■ Action item ■
Restrict the output to the lines below starting at the one that contains "## EuHBr (space group P4/nmm)" and ending at the one that contains "(C*) equals 4.", and restate them word for word, both ends included.

Saved entries
- Rh2Cu5 [C2/c], (110) surface, 8.3 Å film: PBEsol average DOS within approximately ±0.2 eV of the Fermi level 1.152 states/eV per atom
- CrMnNb2 [Fm-3m], neutral niobium-on-chromium antisite (Nb_Cr), 32-site supercell, all Δμ = 0 relative to the elemental phases: PBEsol defect formation energy 0.50 eV
- CsF6HgNa (11-20) [P312], slab thickness = 8.9 Å: vdW-DF3-opt2 (remark: doubtful: it includes the strain energy of another functional's geometry) surface energy γ 0.27 J m⁻²
- AuInNiSn [C2/m]: PBEsol average DOS within approximately ±0.2 eV of the Fermi level 0.474 states/eV per atom, G_H 35.45 GPa, VRH Young's modulus 95.92 GPa, Poisson's ratio (Hill) 0.353, polycrystalline longitudinal sound velocity 3.843 km s⁻¹, speed of sound (shear waves, polycrystal) 1.832 km s⁻¹
- LaNiRhSi2 (1 0 0) [P4/nmm], slab thickness = 8.2 Å: HSE06 calculated band gap 0.00 eV
- CuPt6Sb [Fm-3m], substitutional bismuth on the antimony site (Bi_Sb), substituted fraction x = 1/4: HSE06 substitution energy 0.95 eV
- La2Pd6Zn (0001) [P-3m1], slab thickness = 11.7 Å: HSE06 (remark: doubtful) work function φ 4.39 eV
- NiPtTa4 (1 0 1) [P4/mcc], slab thickness = 5.9 Å: HSE06 calculated band gap 0.00 eV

First-principles data

* rhombohedral copper scandium oxide: DFT (r2SCAN) formation energy per atom -2.59 eV/atom
* HfZrSb [I4/mmm]: DFT (r2SCAN) formation energy per atom -0.65 eV/atom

## La₅AgTi₂O₇S₅ (space group Pnma)
r2SCAN results
average Bader volume per Ag atom: 20.6 Å3
average Bader volume per La atom: 19.2 Å3
average Bader volume per Ti atom: 7.5 Å3
average Bader volume per O atom: 13.3 Å3
average Bader volume per S atom: 26.8 Å3

## EuHBr (space group P4/nmm)
r2SCAN results
Eu 5d PDOS per atom integrated over occupied states: 1.2
mean energy of the filled europium 5d states measured from the valence band edge: -4.63 eV
Eu 4f PDOS per atom integrated over occupied states: 7.0
mean energy of the filled europium 4f states measured from the valence band edge: -0.12 eV
H 1s PDOS per atom integrated over occupied states: 1.2
mean energy of the filled hydrogen 1s states measured from the valence band edge: -4.03 eV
DFT results

Within r2SCAN+rVV10, Y$_{4}$BCl$_{6}$ in #55 is found to have a states at the Fermi level of 0.33 per eV per atom.
Within r2SCAN, La$_{4}$NiIn in #11 is found to have a volume of 30.6 Å³/atom.
Within r2SCAN+rVV10, Ce$_{2}$SeCl$_{2}$F$_{2}$ in #166 is found to have a mean Bader charge (Ce) of 2.13 e, a mean Bader charge (Se) of -1.22 e, a mean Bader charge (Cl) of -0.71 e and a mean Bader charge (F) of -0.81 e.
SrScSi$_{4}$ in #55 was studied in r2SCAN, where its colour CIELAB (L*) equals 77, its colour CIELAB (a*) equals 3, its colour CIELAB (b*) equals 3 and its colour CIELAB (C*) equals 4.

{"compound": "VCrIrSi", "space_group": "F-43m", "system": "(110) surface, 4.1 Å film", "method": "GGA-PBEsol", "remark": "doubtful", "average distance from each atom to its closest neighbor [Å]": 2.417, "slab thickness between the outermost nuclei [Å]": 2.257, "shortest interatomic distance [Å]": 2.356}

DFT results

ωB97M-V//r2SCAN+rVV10 run on acetone adsorbed on dried amorphous SiO2, with strained, exposed Si and 1.4 free OH per nm², non-dissociative adsorption, θ = 0.69 nm⁻² (remark: the same calculation in r2SCAN+rVV10 missed its lab check; one small patch, and a learned potential made the glass; the surface is metastable, as it has a lower form; at best metastable, as a reacted form is lower in r2SCAN+rVV10) finished: E_slab+ads − E_slab − E_ads,free = -1.38 eV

Crystal & Case & Method & Remark & Impurity segregation energy from substitutional solution in bulk molybdenum, energetically most favourable site (negative if bound) [eV] \\
\hline
bcc Mo Σ19 (116)[1-10] symmetric tilt grain boundary containing W & A = 0.61 nm² per solute & r²SCAN & this method missed its lab check & 0.00 \\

{"formula": "BiSbI6", "sg": "P312", "case": "sheet, 1 layer", "xc": "HSE06@PBE", "calculated electronic band gap [eV]": 2.95}
{"formula": "HfTaNbC3 (11-20)", "sg": "P3m1", "case": "9.5 Å slab", "xc": "PBEsol", "surface formation energy [J/m²]": 3.65}
{"formula": "MgHgS2", "sg": "P-4m2", "case": "neutral sulfur vacancy, 32-atom supercell, elemental reference states", "xc": "PET-MAD-S 1.6 (machine-learned potential)", "formation enthalpy [eV]": 2.35}
{"formula": "4H-SnS2", "sg": "P63mc", "case": "sheet, 1 layer", "xc": "HSE06", "calculated electronic band gap [eV]": 2.43, "observed": "bulk SnS2 (4-layer polytype, P63mc): band gap 2.22 eV (optical absorption)"}
{"formula": "SnO", "sg": "Pmn21", "case": "2D slab, 1-layer slab", "xc": "PBEsol+D3", "CBM depth below vacuum [eV]": 2.84, "observed": "SnO (P4/nmm): electron affinity 3.8 eV (printed film about 4 nm thick, UPS)"}
{"formula": "Rb3As", "sg": "P63/mmc", "case": "germanium replacing arsenic, substitution level 1/6", "xc": "PBEsol", "remark": "doubtful", "density of electronic states g(E) within roughly 0.4 eV on either side of the Fermi level [states/eV per atom]": 0.323}
{"formula": "Sn4Si3GeO16", "sg": "Imm2", "xc": "PBE", "average bond length from Si to its 6 closest atoms [Å]": 1.853}
{"formula": "Zn2SO", "sg": "P-4m2", "xc": "r2SCAN", "remark": "doubtful: it includes the strain energy of another functional's geometry", "alloy formation enthalpy from the F-43m parent compounds ZnO and ZnS [meV atom⁻¹]": 107.7}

crystal, symmetry, case, method, remark, result
MnHg3Se4, "P-43m, No. 215", +1% biaxial strain in the (111) plane, HSE06, doubtful, computed VBM–CBM gap 0.2 eV
CeIr3B, "Pm-3m, No. 221", -2.4% biaxial strain in the (001) plane, LDA, -, electronic DOS in a window of about ±0.2 eV centered on the Fermi energy 2.051 states/eV per atom; max. atomic spin moment m_s 0.000 μ_B
Zr4Ir2Co, "R-3m, No. 166", at 16 GPa, PBEsol, -, magnetic moment 0.1 Bohr magnetons per atom
Cs2AuSb, "Cmcm, No. 63", -, r2SCAN, doubtful, CBM effective mass 0.61 m_0
La9Ni2Sn3, "P-3m1, No. 164", -, PET-OMat-S (machine-learned potential), -, E_f -0.4 eV per atom
PdPtMnTe6, P312, -, PBEsol+SOC, -, electronic DOS in a window of about ±0.2 eV centered on the Fermi energy 0.568 states/eV per atom; max. atomic spin moment m_s 2.761 μ_B; largest absolute orbital contribution to an atom's magnetic moment 0.085 μ_B
LaCdIn2Al4, P4/mmm, -, HSE06, -, computed VBM–CBM gap 0.0 eV
Nb10Mo, "C2/m, No. 12", at 6 GPa, HSE06, -, electronic DOS in a window of about ±0.4 eV centered on the Fermi energy 0.992 states/eV per atom
Ag3ZrSe4, Pc, -, PET-OMat-S (machine-learned potential), -, Hill-averaged shear modulus G_H 4.22 GPa; Young's modulus E in the Hill approximation 11.97 GPa; highest zone-center phonon frequency of the computed cell 260.2 cm⁻¹; ΔE vs. Fmm2 order 22.40 meV atom⁻¹; ν_VRH 0.418; longitudinal sound speed in the polycrystalline material 2.363 km/s
TiCo7, P-6m2, -, PBEsol, doubtful, single-crystal elastic constant C13 134.9 GPa; single-crystal elastic constant C33 416.8 GPa; single-crystal elastic constant C44 93.26 GPa; max. atomic spin moment m_s 1.452 μ_B; ν_VRH 0.317; longitudinal sound speed in the polycrystalline material 6.340 km/s
Sc2Y2GaSb5, "R-3m, No. 166", -, PET-OMAD-S (machine-learned potential), -, lowest q = 0 optical phonon frequency ν_opt (minus sign if imaginary) 43.23 cm⁻¹
beta-mercury sulfide, "F-43m, No. 216", -3.6% uniaxial strain along [111], r2SCAN, -, E_strain 6.307 meV atom⁻¹; uniaxial stress σ (positive in tension) -2.071 GPa
Sr2GeTe4, "P21/m, No. 11", -, PET-OMat-S (machine-learned potential), without LO-TO splitting, highest-frequency Γ mode without LO–TO splitting 225 cm⁻¹
In7P5As2, "I-4m2, No. 119", +4.5% biaxial strain in the (100) plane, SCAN+rVV10, -, computed VBM–CBM gap 0.0 eV
Sc4InSnC2, P-6m2, -, GAM, -, E_f -0.2 eV per atom
ZnHF, "Pmn21, No. 31", on the lattice of MgHF, vdW-DF-C09, -, hole effective mass (harmonic mean over directions) 0.609 m_0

Calculated properties

(0001)-oriented wurtzite-phase ZnO, surface-hydroxylated to 5.6 bridging OH groups/nm², surface O atom (bonded to Zn, and to Si of the adsorbate; 0.1 Å above the adsorbate-free surface's top heavy atom) beside the adsorbed product of the step O-H* + SiMe3(NMe2) → O-SiMe3* + HNMe2, coverage 0.92 per nm² / HSE06 ΔSCF on r2SCAN+rVV10 geometries (remark: its lab check passed, but had no case like this; the slab has an unscreened polarization field; the slab's own field lowers the top's lines by roughly 0.2 eV against the substrate's; the product may have lower forms) / O 1s core-level binding energy (CLBE, from the surface's pre-adsorption vacuum level, aligned to one measured peak) 533.64 eV / O 1s relative binding energy (substrate line set to zero) 0.53 eV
First-principles data

Q: What does DFT-r2SCAN give for Zr3Rh2PdAlIn2 [Amm2, no. 38] ((001)-plane biaxial strain: +2%)?
A: The electronic DOS in a window of about ±0.2 eV centered on the Fermi energy is 0.509 states/eV per atom, the strain-induced change in total energy is 8.953 meV/atom and the mean in-plane normal stress in the tension-positive convention is 3.753 GPa.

formula, symmetry, system, method, remark, result
Rb2I3BrF2, I4mm, -, optB88-vdW, -, calculated band gap 1.12 eV
triclinic MgPb3TeS2Se, P1, -, r2SCAN meta-GGA, -, electron effective mass 0.30 electron masses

■ Output ■
## EuHBr (space group P4/nmm)
r2SCAN results
Eu 5d PDOS per atom integrated over occupied states: 1.2
mean energy of the filled europium 5d states measured from the valence band edge: -4.63 eV
Eu 4f PDOS per atom integrated over occupied states: 7.0
mean energy of the filled europium 4f states measured from the valence band edge: -0.12 eV
H 1s PDOS per atom integrated over occupied states: 1.2
mean energy of the filled hydrogen 1s states measured from the valence band edge: -4.03 eV
DFT results

Within r2SCAN+rVV10, Y$_{4}$BCl$_{6}$ in #55 is found to have a states at the Fermi level of 0.33 per eV per atom.
Within r2SCAN, La$_{4}$NiIn in #11 is found to have a volume of 30.6 Å³/atom.
Within r2SCAN+rVV10, Ce$_{2}$SeCl$_{2}$F$_{2}$ in #166 is found to have a mean Bader charge (Ce) of 2.13 e, a mean Bader charge (Se) of -1.22 e, a mean Bader charge (Cl) of -0.71 e and a mean Bader charge (F) of -0.81 e.
SrScSi$_{4}$ in #55 was studied in r2SCAN, where its colour CIELAB (L*) equals 77, its colour CIELAB (a*) equals 3, its colour CIELAB (b*) equals 3 and its colour CIELAB (C*) equals 4.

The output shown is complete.